• Task to carry out
Copy every line of the entries that has the string "PBEsol" in it.
*** Opening of Data to examine ***
Relaxed structures: Ta2AsP

Films of Ta2AsP with (11-20) faces were cut to different thicknesses. Each has the bulk's composition, and bare surfaces. The in-plane lattice was held at the bulk's, and all atoms relaxed.

The (11-20) surface of Ta2AsP (P-6m2), 5.0 Å film, relaxed in PBEsol:
12
Lattice="6.7797 0 0 0 5.7575 0 0 0 16.3242" pbc="T T F"
As 3.39 2.8 6.133
P 0 2.839 6.272
Ta 1.647 4.609 6.859
Ta 5.133 4.609 6.859
P 0 0.185 8.162
As 3.39 0.265 8.162
Ta 1.563 2.19 8.162
Ta 5.217 2.19 8.162
Ta 1.647 4.609 9.465
Ta 5.133 4.609 9.465
P 0 2.839 10.052
As 3.39 2.8 10.191

The (11-20) surface of Ta2AsP (P-6m2), 6.6 Å film, relaxed in PBEsol:
16
Lattice="6.7797 0 0 0 5.7575 0 0 0 17.9863" pbc="T T F"
As 3.39 2.815 6.185
P 0 2.902 6.314
Ta 1.661 4.589 6.929
Ta 5.119 4.589 6.929
Ta 1.601 2.026 8.102
Ta 5.179 2.026 8.102
P 0 0.104 8.167
As 3.39 0.142 8.22
P 0 2.983 9.819
As 3.39 3.02 9.767
Ta 1.601 4.905 9.884
Ta 5.179 4.905 9.884
Ta 1.661 1.71 11.058
Ta 5.119 1.71 11.058
P 0 0.023 11.672
As 3.39 5.694 11.802

The (11-20) surface of Ta2AsP (P-6m2), 8.3 Å film, relaxed in PBEsol:
20
Lattice="6.7797 0 0 0 5.7575 0 0 0 19.6484" pbc="T T F"
As 3.39 2.786 6.19
P 0 2.819 6.352
Ta 1.637 4.558 6.881
Ta 5.143 4.558 6.881
P 0 0.128 8.137
Ta 1.624 2.043 8.143
Ta 5.155 2.043 8.143
As 3.39 0.121 8.162
P 0 2.924 9.824
As 3.39 2.961 9.824
Ta 1.602 4.871 9.824
Ta 5.177 4.871 9.824
P 0 0.128 11.511
As 3.39 0.121 11.487
Ta 1.624 2.043 11.506
Ta 5.155 2.043 11.506
Ta 1.637 4.558 12.768
Ta 5.143 4.558 12.768
P 0 2.819 13.297
As 3.39 2.786 13.459

The (11-20) surface of Ta2AsP (P-6m2), 10.0 Å film, relaxed in PBEsol:
24
Lattice="6.7797 0 0 0 5.7575 0 0 0 21.3105" pbc="T T F"
As 3.39 2.801 6.249
P 0 2.795 6.375
Ta 1.607 4.572 6.831
Ta 5.172 4.572 6.831
As 3.39 0.095 8.136
P 0 0.101 8.162
Ta 1.622 2.022 8.152
Ta 5.158 2.022 8.152
P 0 2.933 9.846
As 3.39 2.934 9.837
Ta 1.621 4.849 9.821
Ta 5.159 4.849 9.821
P 0 0.054 11.465
As 3.39 0.055 11.474
Ta 1.621 1.97 11.489
Ta 5.159 1.97 11.489
P 0 2.98 13.149
As 3.39 2.974 13.175
Ta 1.622 4.901 13.159
Ta 5.158 4.901 13.159
Ta 1.607 1.693 14.479
Ta 5.172 1.693 14.479
P 0 5.674 14.936
As 3.39 5.679 15.061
*** Close of Data to examine ***
• Exercise answer
The (11-20) surface of Ta2AsP (P-6m2), 5.0 Å film, relaxed in PBEsol:
The (11-20) surface of Ta2AsP (P-6m2), 6.6 Å film, relaxed in PBEsol:
The (11-20) surface of Ta2AsP (P-6m2), 8.3 Å film, relaxed in PBEsol:
The (11-20) surface of Ta2AsP (P-6m2), 10.0 Å film, relaxed in PBEsol:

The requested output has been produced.